**Work order:**
According to the web page on titan-ratelimit, which strategy has tokens that refill at a rate and can burst up to bucket size? Please give only its name.

**Excerpt provided:**
::::::::::

Skip to main content

titan-ratelimit

Official@omnitron-dev/titan-ratelimit

Maintained by the Omnitron team. Independent npm package.

Unified rate limiting with three algorithms (sliding-window, fixed-window, token-bucket), pluggable storage (in-memory or Redis), tiered plans, optional queueing for fair processing of excess requests, per-method @RateLimit / @Throttle decorators, and statistics tracking with per-tier breakdown.

pnpm add @omnitron-dev/titan-ratelimit

Algorithms

StrategyBehaviourBest for
'sliding-window'Continuously rolling window; smooth limitsAPI per-user / IP throttling
'fixed-window'Hard-reset at window boundary; simpler / cheaperPer-hour quotas, accounting
'token-bucket'Tokens refill at a rate; can burst up to bucket sizeBursty workloads with smooth refill

Fairness comparison

  • Fixed window is the cheapest to implement (one counter, one TTL) but allows a 2× burst around boundaries — 100 requests in the last second of one window and 100 in the first second of the next looks like 200 in 2 seconds.

::::::::::

**Extracted entries:**
We ran rSCAN on tetragonal Ta2ZrC3 [I4/mmm, tetragonal] and found that its computed energy gap is 0.00 eV.
We ran DFT (PBE) on monoclinic Zr4N4SO [Cm, monoclinic] and found that its electron effective mass m* is 0.65 m0.
We ran PET-MAD-S 1.6 (machine-learned potential) on PbSiP2 [P3m1] and found that its lowest optical phonon frequency at Γ (imaginary shown as negative) is 67.00 cm^-1.
When InGaS2 [P-3m1] (+0.75% biaxial strain in the (0001) plane) is calculated with PET-OMAD-S+D3(BJ) (machine-learned potential), the elastic strain energy is 0.888 meV/atom and the average in-plane normal stress (+ tensile, − compressive) is 0.836 GPa.
We ran HSE06@PBE on tetragonal ordered Sn0.5Si0.5O2 [P-421m, tetragonal] and found that its computed energy gap is 3.59 eV.
When hexagonal WMo2VSe8 [P-6m2, hexagonal] ((0001) biaxial strain, ε∥ = +1.5%, ε⊥ = 0) is calculated with DFT (PBE), the total magnetic moment per atom is 0.08 μ_B/atom.
When VO2 [P42/mnm] (on the lattice of SnO2) is calculated with DFT (PBE), the total magnetic moment per atom is 0.33 μ_B/atom.
When Sn3STe2 [P-3m1] is calculated with WC (remark: without LO-TO splitting), the highest optical phonon frequency at Γ is 182 cm^-1.
We ran DFT (PBE) on tetragonal SmPtSi3 [I4mm, tetragonal] ((001) biaxial strain, ε = -1.5%) and found that its computed energy gap is 0.00 eV.
When CoPtSi2 [P4mm] is calculated with DFT (PBEsol), the formation energy from the elements is -0.57 eV atom⁻¹.
When hexagonal Eu4Ag3InAs4 [P-6m2, hexagonal] is calculated with DFT-LDA, the max. atomic spin moment ms is 6.564 Bohr magnetons.
Experiment gives unstrained GaS (P63/mmc) a band gap of 2.5 eV. We ran r2SCAN meta-GGA on 2H-GaS ((0001) biaxial strain, ε = +4.5%) and found that its computed energy gap is 1.10 eV.
When rhombohedral K2Mg3Ga3 [R3m, rhombohedral] is calculated with r2SCAN meta-GGA (remark: doubtful: it includes the strain energy of another functional's geometry), the formation energy from the elements is 0.16 eV atom⁻¹.
We ran RPBE+D3 on rhombohedral ordered In0.5Ga0.5Se0.5Te0.5 [R3m, rhombohedral] and found that its mh* (harmonic average over directions) is 0.154 m0.
We ran PET-OMat-S (machine-learned potential) on monoclinic Fe3CoPt8 [P2/m, monoclinic] (remark: not the ground state) and found that its GH is 88.43 GPa and its Young's modulus (Voigt–Reuss–Hill average) is 229.2 GPa.
When cubic AgSn [Pm-3m, cubic] (lattice parameters set to AgPb values) is calculated with r2SCAN meta-GGA, the DOS near EF (about ±0.2 eV) is 0.352 states/eV per atom and the mean magnitude of the group velocity on the Fermi surface is 12.07 10⁵ m/s.
We ran DFT (PBEsol) on orthorhombic Mn2FePtCu4 [Pmm2, orthorhombic] and found that its DOS near EF (about ±0.2 eV) is 0.599 states/eV per atom, its spin polarisation of the electronic states near the Fermi level is -25.24 % and its max. atomic spin moment ms is 3.517 Bohr magnetons.
Experiment gives unstrained AlSb (zincblende, F-43m) a band gap of 1.65 eV. When cubic AlSb [F-43m, cubic] (lattice parameters set to GaSb values) is calculated with PBE0, the computed energy gap is 2.37 eV.
When rhombohedral SrHf3O6 [R32, rhombohedral] is calculated with DFT (PBEsol), the formation energy from the elements is -3.07 eV atom⁻¹.
When monoclinic TiTaNbN3 [C2/c, monoclinic] is calculated with DFT (PBEsol), the DOS near EF (about ±0.4 eV) is 0.396 states/eV per atom and the energy per atom referenced to the Imm2 atomic arrangement is -5.712 meV/atom.
We ran Stillinger-Weber (force field) on zinc-blende HgSe ((111) biaxial strain, ε = -2.4%) and found that its lowest optical phonon frequency at Γ (imaginary shown as negative) is 220.1 cm^-1.
When a 2D form of SnSSe (lattice parameters set to TiSSe values) is calculated with DFT-LDA (remark: doubtful: the gap is so narrow that the bands may be crossed or inverted), the computed minimum direct band gap is 1.104 eV.
We ran DFT (PBEsol) on SrIn2Ag [P4/mmm] and found that its cell parameter a is 3.530 Å, its unit cell dimension c is 7.917 Å, its crystallographic density Dx is 7.157 g cm⁻³, its ⟨dNN⟩ is 3.081 Å, its smallest first-neighbour distance of strontium is 3.438 Å and its longest Sr–X distance (X = first-shell neighbor) is 3.958 Å.
When orthorhombic CoPtNi [Imm2, orthorhombic] ([100] axis strained uniaxially by +1.5%) is calculated with DFT (PBEsol), the DOS near EF (about ±0.2 eV) is 0.975 states/eV per atom, the mean magnitude of the group velocity on the Fermi surface is 3.143 10⁵ m/s, the spin polarisation of the electronic states near the Fermi level is -61.91 %, the max. atomic spin moment ms is 1.831 Bohr magnetons, the elastic strain energy is 2.820 meV/atom and the axial stress under uniaxial loading (tensile positive) is 4.856 GPa.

::::::::::

**Response area:**
token-bucket